Should you invest in an Eminem IPO? Maybe, as music might finally be profitable again

“Look, if you had one shot, or one opportunity / to seize everything you ever wanted…”
“Look, if you had one shot, or one opportunity / to seize everything you ever wanted…”
Image: Reuters/Mario Anzuoni
We may earn a commission from links on this page.

Steely Dan’s 69-year-old Donald Fagan has to go back on tour. Luis Fonzi and Daddy Yankee’s “Despacito” may have lost out on millions. Liam Gallagher can’t afford people to make his “fucking tea.”

The truth is that digital music streaming, as beloved as it is amongst listeners for its accessibility and cheapness, just doesn’t make all that much money for artists.

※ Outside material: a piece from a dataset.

Co8B3C (P422) by HSE06 (remark: doubtful: it relaxed to a cell whose proportions differ from the given one's by over 8%) → theoretical electronic band gap 0.00 eV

But there is good news yet. Streaming is so popular these days that it’s actually growing the once-dying music business—giving the industry a lift for the first time in decades, and offering a glimmer of hope to the producers and musicians who had been watching profits crash down year after year.

Off the heels of that sudden renewal of optimism, a new music startup, called Royalty Flow, plans to sell shares of rapper Eminem’s royalties—banking on future industry growth as well as the idea that fans will be eager to “own” part of an artist’s work. Jeff and Mark Bass, the two producers who first signed the rapper, are behind the effort, pledging to sell up to 25% of their holdings in his song catalog to the new company. Royalty Flow has just filed with the US Securities and Exchange Commission to raise between $11 million and $50 million via a crowdsourced fundraising and list on the Nasdaq if successful.

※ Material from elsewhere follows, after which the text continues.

DFT results

HSE06 ΔSCF on r2SCAN geometries gives a-InGaZnO4 (pristine, quenched model 4) (remark: such values missed their lab check; a learned potential made the glass) a change in the mean binding-energy difference O 1s less In 3d (relative to crystalline In2O3) of 0.20 eV, a change in the mean binding-energy difference O 1s less Ga 2p (relative to crystalline β-Ga2O3) of -0.23 eV and a change in the mean binding-energy difference O 1s less Zn 2p (relative to crystalline ZnO) of -0.41 eV.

The income stream will include royalties from studio albums that Eminem released between 1993 and 2013, such as The Eminem Show and The Marshall Mathers LP. (Note that this venture has nothing to do with the real Slim Shady; Eminem “was not consulted,” his record label Interscope stated, and is not selling his own publishing.)

Some in the music industry are skeptical of the project, drawing parallels to the “Bowie bonds” that were issued in the 1990s and never saw their promised success—but the odd new era of streaming is volatile and unpredictable enough that things may be different, this time around. According to Nielsen Music, Eminem’s catalog has sold 172 million albums worldwide, 47.4 million of them in the US, to date.

A new report from the Recording Industry of America this month shows that streaming—which is up 48% so far this year—is now 62% of the US music business.